Gross Government debt fell by €5.7bn in 2025
Finance minister Simon Harris: Tax revenue for the first two months of the year stood at €13.6bn, of which €900m was corporation tax.
Gross Government debt fell by €5.7bn last year, leaving the total money owed at €209.9bn, new data from the Central Statistics Office (CSO) shows.
This means Government debt currently stands at 32.9% of gross domestic product (GDP) — down from 38.3% in 2024. However, Ireland’s GDP is heavily influenced by the presence of the numerous multinational corporations with operations here.
The gross national debt has been coming down steadily over the last number of years. According to the CSO, the figure stood at €223.7bn in 2022.

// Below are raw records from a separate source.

{"formula": "monoclinic MoWP2As2", "sg": "Cm", "case": "+2.25% equibiaxial strain in (010)", "xc": "r2SCAN", "lattice constant a [Å]": 11.76, "lattice constant b [Å]": 3.172, "lattice constant c [Å]": 5.261, "density [g/cm³]": 8.319, "mean distance to the nearest neighbour [Å]": 2.380, "shortest distance from As to its first shell of neighbours [Å]": 2.324}
{"formula": "rhombohedral lanthanum vanadium nickel oxide La2VNiO6", "sg": "R-3", "xc": "r2SCAN", "remark": "not the ground state", "lattice constant a [Å]": 5.570, "lattice constant c [Å]": 13.16, "density [g/cm³]": 6.809, "mean distance to the nearest neighbour [Å]": 2.037, "shortest distance from La to its first shell of neighbours [Å]": 2.412, "longest distance from La to its first shell of neighbours [Å]": 2.412}
{"formula": "Lu3CuGeS7", "sg": "P63", "case": "at 10 GPa", "xc": "HSE06", "lattice constant a [Å]": 9.417, "lattice constant c [Å]": 5.503, "density [g/cm³]": 6.958, "mean distance to the nearest neighbour [Å]": 2.298, "shortest distance from S to its first shell of neighbours [Å]": 2.136, "longest distance from S to its first shell of neighbours [Å]": 2.207}
{"formula": "Ba2FePbO6", "sg": "Fm-3m", "case": "at 12 GPa", "xc": "r2SCAN", "remark": "not the ground state", "lattice constant a [Å]": 8.020, "density [g/cm³]": 8.158, "mean distance to the nearest neighbour [Å]": 2.104, "shortest distance from Pb to its first shell of neighbours [Å]": 2.118, "longest distance from Pb to its first shell of neighbours [Å]": 2.118, "change in volume [%]": -6.949}
{"formula": "spinel Ni3Se4", "xc": "r2SCAN", "lattice constant a [Å]": 9.925, "density [g/cm³]": 6.686, "mean distance to the nearest neighbour [Å]": 2.323, "measured": "a = 9.94 Å (X-ray diffraction), density 6.65 g/cm³ (trüstedtite)"}
{"formula": "monoclinic cobalt iron ruthenium oxide Co3Fe2RuO8", "sg": "Cm", "xc": "PBE+U", "lattice constant a [Å]": 10.37, "lattice constant b [Å]": 6.003, "lattice constant c [Å]": 6.012, "β of the conventional cell [°]": 124.3}
{"formula": "orthorhombic Si5GeC4", "sg": "Imm2", "xc": "r2SCAN", "lattice constant a [Å]": 3.159, "lattice constant b [Å]": 16.44, "lattice constant c [Å]": 4.592, "density [g/cm³]": 3.637, "mean distance to the nearest neighbour [Å]": 1.943, "shortest distance from C to its first shell of neighbours [Å]": 1.890}
{"formula": "triclinic Sb4Te4Se3S", "sg": "P1", "case": "uniaxially strained by -1% along [010]", "xc": "PBEsol", "lattice constant a [Å]": 7.281, "lattice constant b [Å]": 7.513, "lattice constant c [Å]": 7.810, "density [g/cm³]": 6.105, "mean distance to the nearest neighbour [Å]": 2.648, "shortest distance from Se to its first shell of neighbours [Å]": 2.589}
{"formula": "monoclinic potassium gallium arsenide K2Ga2As3", "sg": "P21/c", "case": "uniaxially strained by +2.25% along [100]", "xc": "HSE06", "lattice constant a [Å]": 14.16, "lattice constant b [Å]": 6.760, "lattice constant c [Å]": 15.71, "density [g/cm³]": 3.909, "mean distance to the nearest neighbour [Å]": 2.708, "shortest distance from K to its first shell of neighbours [Å]": 3.198, "measured": "K2Ga2As3 (P21/c): a = 13.782, b = 6.739, c = 15.644 Å (diffraction structure determination, on the paper's own axes)"}
{"formula": "monoclinic W4Se5S3", "sg": "Cm", "xc": "r²SCAN+D3(BJ)", "lattice constant a [Å]": 26.32, "lattice constant b [Å]": 3.250, "lattice constant c [Å]": 5.620, "density [g/cm³]": 8.653, "mean distance to the nearest neighbour [Å]": 2.455, "β of the conventional cell [°]": 101.7}
{"formula": "monoclinic Na6Si2O7", "sg": "P2/c", "xc": "r2SCAN", "lattice constant a [Å]": 8.326, "lattice constant b [Å]": 5.230, "lattice constant c [Å]": 10.16, "density [g/cm³]": 2.622, "mean distance to the nearest neighbour [Å]": 1.872, "β of the conventional cell [°]": 118.8}
{"formula": "monoclinic CdSbSe2I", "sg": "C2/m", "xc": "HSE06", "lattice constant a [Å]": 13.77, "lattice constant b [Å]": 4.117, "lattice constant c [Å]": 10.48, "density [g/cm³]": 5.803, "mean distance to the nearest neighbour [Å]": 2.732, "β of the conventional cell [°]": 91.44}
DFT results

Within DFT-LDA, SnCuAu$_{2}$ (P3m1, trigonal) (at 8 GPa) is found to have a density of states N(E) averaged over approximately E$_{F}$ ± 0.4 eV of 0.358 states/eV per atom. Lu2GaAlO6 (R3) was studied in DFT (PBEsol), where its CBM effective mass equals 0.36 m_e. Within LAK, ordered Zr$_{5}$Al$_{0.5}$Ga$_{0.5}$Si$_{3}$ (P$\bar{3}$1m, trigonal) is found to have a density of states N(E) averaged over approximately E$_{F}$ ± 0.4 eV of 0.543 states/eV per atom. Within DFT (PBE), MgO (Fm-3m) is found to have a VRH Poisson's ratio of 0.195, a longitudinal wave velocity of the polycrystalline aggregate of 9.392 km/s, a v$_{t}$ (polycrystal) of 5.781 km/s and a Debye characteristic temperature from elastic data of 894.5 K. In experiments on it, the Poisson's ratio is 0.185 (isotropic average of measured elastic constants), the longitudinal speed of sound is 9.57 km/s, the transverse speed of sound is 6.041 km/s and the Debye temperature is 950 K (cubic, single crystal). An ultrathin sheet of MoNbS$_{3}$Se was studied in DFT (PBEsol), where its calculated bandgap equals 0.00 eV. Within DFT (PBEsol), Hf4TiO10 (C2/m) (on the lattice of Hf4ZrO10) is found to have an average nearest-neighbor distance of 2.145 Å and a mean distance between the titanium site and the 8 closest atoms of 2.134 Å. Within DFT (PBE), HfSi$_{2}$O$_{6}$ (C222, orthorhombic) is found to have a lattice parameter a of 5.213 Å, a length of lattice vector b of 9.901 Å, a c lattice constant of 6.020 Å, a calculated density of 3.534 g/cm3, an average nearest-neighbor distance of 1.664 Å and a minimum first-shell distance around Hf of 1.947 Å. ordered Ge$_{0.5}$Si$_{0.5}$O$_{2}$ (P321, trigonal) was studied in r2SCAN meta-GGA (remark: doubtful), where its hole eff. mass (directional harmonic avg.) equals 2.166 m_e. ordered HgZnAsBr$_{0.5}$Cl$_{0.5}$ (P3m1, trigonal) (on the lattice of Hg2Zn2P2BrCl) was studied in DFT (PBEsol), where its density of states N(E) averaged over approximately E$_{F}$ ± 0.2 eV equals 0.141 states/eV per atom. AlGa$_{2}$YN$_{4}$ (I$\bar{4}$m2, tetragonal) was studied in DFT (PBEsol), where its cell volume per atom equals 10.7 Å^3/atom. Within DFT (PBEsol), ordered Sn$_{0.5}$Si$_{0.5}$O$_{2}$ (P2$_{1}$/c, monoclinic) is found to have a minimum first-shell distance around Si of 1.742 Å and a longest Si bond length in the first coordination shell of 1.886 Å. Cu$_{2}$HOI (Pnma, orthorhombic) (at 8 GPa) was studied in DFT (PBEsol), where its calculated density equals 6.817 g/cm3, its average nearest-neighbor distance equals 1.720 Å, its minimum first-shell distance around O equals 0.996 Å, its longest O bond length in the first coordination shell equals 0.996 Å and its volume change equals -23.06 %. Within PBE+rVV10L, AgNiAsCl (R3m) (at 20 GPa) is found to have a density of states N(E) averaged over approximately E$_{F}$ ± 0.2 eV of 0.478 states/eV per atom and a mean magnitude of the group velocity on the Fermi surface of 3.700 10⁵ m/s. Within DFT-LDA, ZnPbS$_{2}$ (Cm, monoclinic) (+0.75% biaxial strain in the (010) plane) is found to have a hole eff. mass (directional harmonic avg.) of 0.459 m_e. B2NP (R3m) (+2% biaxial strain in the (0001) plane) was studied in r2SCAN meta-GGA, where its calculated lowest direct band-gap energy E$_{dir}$ equals 1.506 eV. ordered LiTa$_{0.5}$Nb$_{0.5}$O$_{3}$ (R3, rhombohedral) was studied in DFT-LDA (remark: doubtful), where its CBM effective mass equals 1.15 m_e. Within LDA (VWN)+U, HfFe$_{2}$BaO$_{6}$ (R3, rhombohedral) is found to have a net magnetization of 0.00 Bohr magnetons per atom. Within r2SCAN meta-GGA, KBiHf2O6 (Pmm2) (+3% uniaxial strain along [010]) (remark: doubtful) is found to have a CBM effective mass of 1.17 m_e. Within DFT (PBEsol), SbIn (C2/m, monoclinic) is found to have a calculated density of 7.512 g/cm3, an average nearest-neighbor distance of 3.208 Å, a lattice parameter a of 5.083 Å, a length of lattice vector b of 3.915 Å, a c lattice constant of 5.273 Å and a β (conventional cell) of 94.64 deg. Experimentally, SbIn (cubic -43m, F-43m) has a density of 5770 kg/m³. Ir$_{3}$Ta$_{3}$Ge$_{2}$Si (P$\bar{6}$, hexagonal) was studied in DFT (PBEsol), where its cell volume per atom equals 15.2 Å^3/atom. Within GFN1-xTB (tight binding), Ge7Sn (P3m1) (remark: without LO-TO splitting) is found to have an ω$_{max}$(Γ) of 242 cm-1. Experiment gives Ge0.875Sn0.125 (alloy, diamond cubic, biaxially strained, Fd-3m) a highest zone-centre phonon of 295 cm⁻¹ (film, 125 K, Raman spectroscopy). AgGa3 (P63/mmc) was studied in DFT (PBEsol) (remark: doubtful), where its density of states N(E) averaged over approximately E$_{F}$ ± 0.2 eV equals 0.348 states/eV per atom. Pd2SiGe (P21) (-1% uniaxial strain along [010]) was studied in PET-MAD-S 1.6 (machine-learned potential), where its cell volume per atom equals 15.3 Å^3/atom. Within DFT (PBEsol), ordered MgS$_{0.25}$Se$_{0.75}$ (Cc, monoclinic) is found to have an energy relative to the ordered Pm structure of 0.351 meV atom⁻¹.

The majority of the Government’s debt, about 60%, comes from Government bonds, while about 8.2% comes from the State savings schemes. The rest is made up of EU loans as well as other medium and long-term debt.
While Government debt has been on decline, a report from the Department of Finance last September forecasted the debt to increase over the course of 2026 due to the need to refinance some debt. The higher interest rate environment will likely mean the refinancing will be done at a higher cost.
The CSO’s provisional data also shows during 2025 the Government recorded a general surplus of €11.6bn — which is 1.8% of GDP.
Throughout the year, Government revenue fell by €3.9bn, or 3%, while expenditure rose by €7.9bn, resulting in a reduction of €11.7bn on the 2024 surplus. The 2024 surplus included a one-off capital transfer of revenue of €14.2bn arising from the Court of Justice of the European Union ruling in the Apple tax case.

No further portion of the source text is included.